I have a hadoop/yarn multi-node cluster on Ubuntu 22.04 and I have added GPU resources to the cluster following the hadoop instructions here: https://hadoop.apache.org/docs/stable/hadoop-yarn/hadoop-yarn-site/UsingGpus.html
When I ran the command, "yarn jar hadoop-yarn-applications-distributedshell.jar
-jar hadoop-yarn-applications-distributedshell.jar
-shell_command /usr/bin/nvidia-smi
-container_resources memory-mb=3072,vcores=1,yarn.io/gpu=2
-num_containers 2"
it shows that the application was successful but there is not any nvidia-smi output. What could be causing this issue?
Im expecting to get something like this after running the application in YARN:
+-----------------------------------------------------------------------------+ | NVIDIA-SMI 375.66 Driver Version: 375.66 | |-------------------------------+----------------------+----------------------+ | GPU Name Persistence-M| Bus-Id Disp.A | Volatile Uncorr.
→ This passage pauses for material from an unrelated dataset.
Relaxed structures: Ga3PAs2

In Ga3PAs2, every Ga atom was replaced by Al or In. Each began in the structure of Ga3PAs2, and the atoms and the lattice relaxed within its symmetry.

Al3PAs2 (P3m1), held on the lattice of Ga3PAs2, relaxed in PBEsol (VASP):
{"group": "P3m1", "cell": {"a": 3.949, "c": 9.674}, "sites": [["Al", "1a", 0, 0, 0.9934], ["Al", "1b", "1/3", "2/3", 0.6734], ["Al", "1c", "2/3", "1/3", 0.3334], ["As", "1a", 0, 0, 0.2463], ["As", "1c", "2/3", "1/3", 0.586], ["P", "1b", "1/3", "2/3", 0.9175]]}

ECC | | Fan Temp Perf Pwr:Usage/Cap| Memory-Usage | GPU-Util Compute M. | |===============================+======================+======================| | 0 Tesla P100-PCIE... Off | 0000:04:00.0 Off | 0 | | N/A 30C P0 24W / 250W | 0MiB / 12193MiB | 0% Default | +-------------------------------+----------------------+----------------------+ | 1 Tesla P100-PCIE... Off | 0000:82:00.0 Off | 0 | | N/A 34C P0 25W / 250W | 0MiB / 12193MiB | 0% Default | +-------------------------------+----------------------+----------------------+
+-----------------------------------------------------------------------------+ | Processes: GPU Memory | | GPU PID Type Process name Usage | |=============================================================================| | No running processes found | +-----------------------------------------------------------------------------+